# [What is being asked]
From the text about the udupis of Matunga, list every cafe it names.

Skip to main content

The Udupis of Matunga

An udupi can mean different things to different people. A town in Karnataka, a vegetarian cuisine that first started there or a barebones no-frills cafe serving South Indian food. In Bombay though, an udupi restaurant can also be any neighborhood cafe you can eat familiar, homely food at no great expense.

But if you really want to see an udupi (the cafe, not the town), the only place to head to is Matunga in Central Mumbai. They are all the same, these cafes with metal chairs and tables, quick and efficient service and the best South Indian food on earth.

The first time I went to Matunga's King Circle, which probably has ten udupis next to each other, I settled on Cafe Mysore. It was not a choice really, for I went early in the morning and they were the only one that seemed open and in business. I've since been to Cafe Madras and Idli House and A. Ramanayak and countless others. All of these offer the snacking choices of idlis, dosas and uttapams. Some also offer the thali, depending on what time you get there.

# [Given records]
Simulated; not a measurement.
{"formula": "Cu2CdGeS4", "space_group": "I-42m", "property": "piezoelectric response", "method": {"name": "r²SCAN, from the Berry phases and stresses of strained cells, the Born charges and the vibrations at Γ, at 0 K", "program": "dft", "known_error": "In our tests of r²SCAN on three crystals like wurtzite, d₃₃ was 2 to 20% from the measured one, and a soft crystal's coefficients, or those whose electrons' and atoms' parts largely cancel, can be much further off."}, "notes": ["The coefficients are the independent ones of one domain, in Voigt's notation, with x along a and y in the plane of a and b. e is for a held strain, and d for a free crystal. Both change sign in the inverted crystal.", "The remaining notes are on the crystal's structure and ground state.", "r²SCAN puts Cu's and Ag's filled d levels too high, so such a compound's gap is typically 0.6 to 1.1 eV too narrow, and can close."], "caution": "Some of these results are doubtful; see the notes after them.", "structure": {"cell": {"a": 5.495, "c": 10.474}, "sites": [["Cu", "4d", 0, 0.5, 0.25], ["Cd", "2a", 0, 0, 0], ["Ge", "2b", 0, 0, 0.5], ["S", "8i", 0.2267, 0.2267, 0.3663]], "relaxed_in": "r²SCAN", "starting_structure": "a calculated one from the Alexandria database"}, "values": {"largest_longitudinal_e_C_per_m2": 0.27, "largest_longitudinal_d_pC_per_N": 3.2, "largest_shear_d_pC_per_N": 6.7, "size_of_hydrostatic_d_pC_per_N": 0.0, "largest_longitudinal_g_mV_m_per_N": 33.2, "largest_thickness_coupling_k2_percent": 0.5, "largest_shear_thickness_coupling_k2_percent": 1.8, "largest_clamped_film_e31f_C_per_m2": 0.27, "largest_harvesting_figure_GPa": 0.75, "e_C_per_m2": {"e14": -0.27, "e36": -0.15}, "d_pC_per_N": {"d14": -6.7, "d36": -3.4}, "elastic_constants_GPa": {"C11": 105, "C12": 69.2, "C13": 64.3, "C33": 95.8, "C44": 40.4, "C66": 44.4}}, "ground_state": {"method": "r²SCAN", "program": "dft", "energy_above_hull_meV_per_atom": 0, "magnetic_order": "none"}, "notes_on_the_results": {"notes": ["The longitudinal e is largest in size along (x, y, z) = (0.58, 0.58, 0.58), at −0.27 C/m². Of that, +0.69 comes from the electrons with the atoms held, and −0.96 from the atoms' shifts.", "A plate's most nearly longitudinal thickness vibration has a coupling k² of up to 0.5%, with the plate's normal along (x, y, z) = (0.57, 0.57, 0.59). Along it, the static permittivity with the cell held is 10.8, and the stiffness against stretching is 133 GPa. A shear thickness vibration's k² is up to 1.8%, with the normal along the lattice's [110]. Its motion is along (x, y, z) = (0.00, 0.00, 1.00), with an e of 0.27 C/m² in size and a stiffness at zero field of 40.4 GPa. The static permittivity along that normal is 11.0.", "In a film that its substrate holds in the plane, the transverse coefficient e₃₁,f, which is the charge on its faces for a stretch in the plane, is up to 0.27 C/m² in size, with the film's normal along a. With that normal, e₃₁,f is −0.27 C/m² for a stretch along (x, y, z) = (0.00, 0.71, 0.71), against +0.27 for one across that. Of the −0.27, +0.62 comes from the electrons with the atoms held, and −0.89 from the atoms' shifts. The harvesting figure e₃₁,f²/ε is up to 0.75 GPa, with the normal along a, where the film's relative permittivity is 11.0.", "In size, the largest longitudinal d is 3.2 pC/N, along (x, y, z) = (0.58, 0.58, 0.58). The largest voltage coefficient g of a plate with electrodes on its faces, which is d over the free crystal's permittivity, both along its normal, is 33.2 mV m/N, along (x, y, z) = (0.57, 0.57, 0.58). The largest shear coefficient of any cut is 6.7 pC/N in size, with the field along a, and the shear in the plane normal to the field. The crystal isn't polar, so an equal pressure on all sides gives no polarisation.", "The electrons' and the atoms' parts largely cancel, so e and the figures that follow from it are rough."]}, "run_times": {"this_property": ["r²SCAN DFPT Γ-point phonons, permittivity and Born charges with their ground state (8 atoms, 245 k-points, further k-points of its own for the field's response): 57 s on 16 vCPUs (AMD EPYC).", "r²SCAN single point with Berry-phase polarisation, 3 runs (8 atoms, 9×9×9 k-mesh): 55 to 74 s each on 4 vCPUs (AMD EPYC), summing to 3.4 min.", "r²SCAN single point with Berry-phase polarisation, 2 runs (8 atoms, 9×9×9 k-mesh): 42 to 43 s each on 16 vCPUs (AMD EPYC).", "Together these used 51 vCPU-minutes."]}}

* * *

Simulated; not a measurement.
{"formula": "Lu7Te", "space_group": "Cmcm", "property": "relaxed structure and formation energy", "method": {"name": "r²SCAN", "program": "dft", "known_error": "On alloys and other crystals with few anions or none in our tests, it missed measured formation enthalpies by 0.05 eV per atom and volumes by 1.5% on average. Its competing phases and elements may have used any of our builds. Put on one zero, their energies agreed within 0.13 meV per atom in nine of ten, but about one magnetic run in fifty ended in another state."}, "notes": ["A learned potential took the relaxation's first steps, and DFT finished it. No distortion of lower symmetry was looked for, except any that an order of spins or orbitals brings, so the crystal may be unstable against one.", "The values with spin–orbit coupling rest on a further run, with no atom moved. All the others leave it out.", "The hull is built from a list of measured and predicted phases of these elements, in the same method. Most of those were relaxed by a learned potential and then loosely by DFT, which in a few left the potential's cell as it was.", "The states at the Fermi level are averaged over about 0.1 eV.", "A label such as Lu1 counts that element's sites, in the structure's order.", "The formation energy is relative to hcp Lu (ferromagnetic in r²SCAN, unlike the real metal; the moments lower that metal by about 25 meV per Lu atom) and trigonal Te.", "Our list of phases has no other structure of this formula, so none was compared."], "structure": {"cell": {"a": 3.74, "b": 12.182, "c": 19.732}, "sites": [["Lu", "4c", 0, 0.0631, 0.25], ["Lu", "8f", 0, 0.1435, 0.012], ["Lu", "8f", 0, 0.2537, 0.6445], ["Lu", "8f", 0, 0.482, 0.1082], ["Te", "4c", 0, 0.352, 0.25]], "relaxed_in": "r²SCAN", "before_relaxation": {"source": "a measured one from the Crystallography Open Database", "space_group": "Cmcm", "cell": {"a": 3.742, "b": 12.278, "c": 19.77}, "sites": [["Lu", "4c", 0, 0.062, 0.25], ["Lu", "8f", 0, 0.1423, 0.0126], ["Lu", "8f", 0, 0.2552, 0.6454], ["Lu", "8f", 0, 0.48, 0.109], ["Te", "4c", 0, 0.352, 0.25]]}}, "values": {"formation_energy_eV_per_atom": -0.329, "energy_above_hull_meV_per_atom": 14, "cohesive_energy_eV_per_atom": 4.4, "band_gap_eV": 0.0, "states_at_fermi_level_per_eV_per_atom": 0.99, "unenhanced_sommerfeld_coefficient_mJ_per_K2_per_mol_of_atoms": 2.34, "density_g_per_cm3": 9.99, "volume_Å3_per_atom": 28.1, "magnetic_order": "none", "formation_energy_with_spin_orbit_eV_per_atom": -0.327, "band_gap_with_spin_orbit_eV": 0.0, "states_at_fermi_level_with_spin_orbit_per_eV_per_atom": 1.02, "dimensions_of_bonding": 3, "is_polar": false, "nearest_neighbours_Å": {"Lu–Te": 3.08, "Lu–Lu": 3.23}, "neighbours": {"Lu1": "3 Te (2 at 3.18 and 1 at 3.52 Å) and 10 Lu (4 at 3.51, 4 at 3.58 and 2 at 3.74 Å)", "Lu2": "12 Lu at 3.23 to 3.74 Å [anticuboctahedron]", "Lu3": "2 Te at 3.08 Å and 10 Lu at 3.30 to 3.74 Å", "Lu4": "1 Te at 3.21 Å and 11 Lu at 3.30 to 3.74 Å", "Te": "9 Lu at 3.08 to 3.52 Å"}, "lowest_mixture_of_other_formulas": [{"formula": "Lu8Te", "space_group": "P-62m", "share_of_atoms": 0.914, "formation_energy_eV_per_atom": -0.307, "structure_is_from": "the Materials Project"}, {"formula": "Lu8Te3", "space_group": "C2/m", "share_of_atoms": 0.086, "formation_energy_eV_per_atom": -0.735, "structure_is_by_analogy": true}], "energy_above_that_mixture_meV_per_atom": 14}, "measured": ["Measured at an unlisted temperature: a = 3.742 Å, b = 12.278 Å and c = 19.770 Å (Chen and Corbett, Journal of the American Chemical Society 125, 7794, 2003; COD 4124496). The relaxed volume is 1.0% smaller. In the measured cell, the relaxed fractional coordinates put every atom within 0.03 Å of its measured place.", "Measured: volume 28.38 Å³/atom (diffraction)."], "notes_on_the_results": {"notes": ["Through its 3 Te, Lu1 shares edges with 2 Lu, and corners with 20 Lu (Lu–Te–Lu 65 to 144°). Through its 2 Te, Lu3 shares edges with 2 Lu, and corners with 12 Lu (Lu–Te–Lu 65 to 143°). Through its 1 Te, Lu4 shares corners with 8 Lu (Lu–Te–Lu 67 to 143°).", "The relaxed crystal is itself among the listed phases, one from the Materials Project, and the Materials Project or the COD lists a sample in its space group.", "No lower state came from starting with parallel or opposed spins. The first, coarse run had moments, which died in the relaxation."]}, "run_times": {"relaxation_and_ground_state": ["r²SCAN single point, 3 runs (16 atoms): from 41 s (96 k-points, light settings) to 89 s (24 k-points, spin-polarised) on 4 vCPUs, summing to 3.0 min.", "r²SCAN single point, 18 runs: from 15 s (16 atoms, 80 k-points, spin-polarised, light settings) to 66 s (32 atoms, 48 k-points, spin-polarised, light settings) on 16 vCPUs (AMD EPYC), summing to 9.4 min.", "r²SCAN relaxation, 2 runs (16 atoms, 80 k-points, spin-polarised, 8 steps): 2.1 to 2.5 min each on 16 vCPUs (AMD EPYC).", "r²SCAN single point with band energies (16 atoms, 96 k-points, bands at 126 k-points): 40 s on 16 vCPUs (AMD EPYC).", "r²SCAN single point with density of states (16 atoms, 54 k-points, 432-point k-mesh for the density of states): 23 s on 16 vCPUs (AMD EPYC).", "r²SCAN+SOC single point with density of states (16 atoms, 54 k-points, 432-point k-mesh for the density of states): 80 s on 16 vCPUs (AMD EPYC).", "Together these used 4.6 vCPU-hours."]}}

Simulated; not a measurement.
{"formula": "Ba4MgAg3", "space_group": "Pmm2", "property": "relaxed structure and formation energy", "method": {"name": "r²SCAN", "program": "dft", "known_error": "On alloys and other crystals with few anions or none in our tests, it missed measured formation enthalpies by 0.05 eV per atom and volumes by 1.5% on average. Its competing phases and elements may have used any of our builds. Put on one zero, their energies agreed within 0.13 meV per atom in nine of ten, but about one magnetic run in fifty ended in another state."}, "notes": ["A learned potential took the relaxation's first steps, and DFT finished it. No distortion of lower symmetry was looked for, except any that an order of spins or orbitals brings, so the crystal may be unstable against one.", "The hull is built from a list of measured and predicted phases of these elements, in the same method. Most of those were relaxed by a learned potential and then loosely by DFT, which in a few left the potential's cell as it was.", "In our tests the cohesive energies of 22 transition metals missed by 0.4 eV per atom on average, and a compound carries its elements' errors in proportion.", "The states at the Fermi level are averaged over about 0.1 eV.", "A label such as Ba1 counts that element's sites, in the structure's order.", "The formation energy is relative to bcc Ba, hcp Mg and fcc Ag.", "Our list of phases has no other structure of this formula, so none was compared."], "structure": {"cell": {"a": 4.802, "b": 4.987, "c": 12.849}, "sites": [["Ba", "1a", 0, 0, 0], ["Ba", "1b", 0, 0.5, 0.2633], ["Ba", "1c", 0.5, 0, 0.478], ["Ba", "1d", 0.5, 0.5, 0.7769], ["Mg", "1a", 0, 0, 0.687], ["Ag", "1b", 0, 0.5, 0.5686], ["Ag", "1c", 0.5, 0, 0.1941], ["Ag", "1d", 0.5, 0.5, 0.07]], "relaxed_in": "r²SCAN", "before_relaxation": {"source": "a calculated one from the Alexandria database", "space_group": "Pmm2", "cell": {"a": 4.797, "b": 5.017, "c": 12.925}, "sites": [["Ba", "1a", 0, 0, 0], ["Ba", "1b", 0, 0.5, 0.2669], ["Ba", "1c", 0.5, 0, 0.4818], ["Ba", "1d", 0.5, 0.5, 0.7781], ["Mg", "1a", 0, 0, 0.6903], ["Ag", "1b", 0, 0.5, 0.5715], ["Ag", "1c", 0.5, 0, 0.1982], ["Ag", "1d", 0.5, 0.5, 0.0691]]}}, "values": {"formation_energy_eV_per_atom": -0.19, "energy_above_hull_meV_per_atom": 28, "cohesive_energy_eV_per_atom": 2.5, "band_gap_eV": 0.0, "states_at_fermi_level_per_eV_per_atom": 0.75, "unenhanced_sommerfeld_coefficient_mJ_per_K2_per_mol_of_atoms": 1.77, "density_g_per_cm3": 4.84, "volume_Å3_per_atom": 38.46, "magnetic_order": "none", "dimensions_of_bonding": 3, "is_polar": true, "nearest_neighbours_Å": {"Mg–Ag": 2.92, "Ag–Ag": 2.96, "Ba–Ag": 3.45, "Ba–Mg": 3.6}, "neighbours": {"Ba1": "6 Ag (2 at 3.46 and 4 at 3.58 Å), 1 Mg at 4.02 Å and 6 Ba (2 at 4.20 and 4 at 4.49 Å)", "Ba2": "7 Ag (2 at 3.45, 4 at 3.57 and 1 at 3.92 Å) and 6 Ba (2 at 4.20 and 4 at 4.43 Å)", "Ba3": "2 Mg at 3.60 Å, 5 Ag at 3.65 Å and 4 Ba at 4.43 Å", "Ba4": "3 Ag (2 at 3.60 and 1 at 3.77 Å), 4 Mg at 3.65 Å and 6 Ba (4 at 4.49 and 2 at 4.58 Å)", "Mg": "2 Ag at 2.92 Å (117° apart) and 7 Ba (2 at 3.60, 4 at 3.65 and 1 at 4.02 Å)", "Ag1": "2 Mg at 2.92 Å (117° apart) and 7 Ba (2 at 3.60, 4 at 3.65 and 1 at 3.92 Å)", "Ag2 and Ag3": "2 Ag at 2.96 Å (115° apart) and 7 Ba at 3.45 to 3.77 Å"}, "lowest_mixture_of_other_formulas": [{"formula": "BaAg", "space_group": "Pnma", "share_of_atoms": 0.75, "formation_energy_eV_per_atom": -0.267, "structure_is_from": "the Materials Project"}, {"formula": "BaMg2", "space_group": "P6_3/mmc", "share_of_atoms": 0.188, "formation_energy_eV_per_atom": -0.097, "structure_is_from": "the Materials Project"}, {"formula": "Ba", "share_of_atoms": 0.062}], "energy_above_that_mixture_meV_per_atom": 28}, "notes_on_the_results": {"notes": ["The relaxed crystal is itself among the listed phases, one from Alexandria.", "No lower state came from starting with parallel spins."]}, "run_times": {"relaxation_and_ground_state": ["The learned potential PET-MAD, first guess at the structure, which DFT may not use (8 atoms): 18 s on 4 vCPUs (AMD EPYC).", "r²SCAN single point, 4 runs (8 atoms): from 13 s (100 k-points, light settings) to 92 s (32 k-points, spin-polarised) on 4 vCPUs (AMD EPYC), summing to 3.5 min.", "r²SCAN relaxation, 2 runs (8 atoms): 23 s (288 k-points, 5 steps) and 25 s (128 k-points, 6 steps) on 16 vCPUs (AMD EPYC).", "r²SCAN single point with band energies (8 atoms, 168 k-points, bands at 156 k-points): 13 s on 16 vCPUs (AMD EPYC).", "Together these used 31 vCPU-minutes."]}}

# [Result of this exercise]
Cafe Mysore, Cafe Madras, Idli House, A. Ramanayak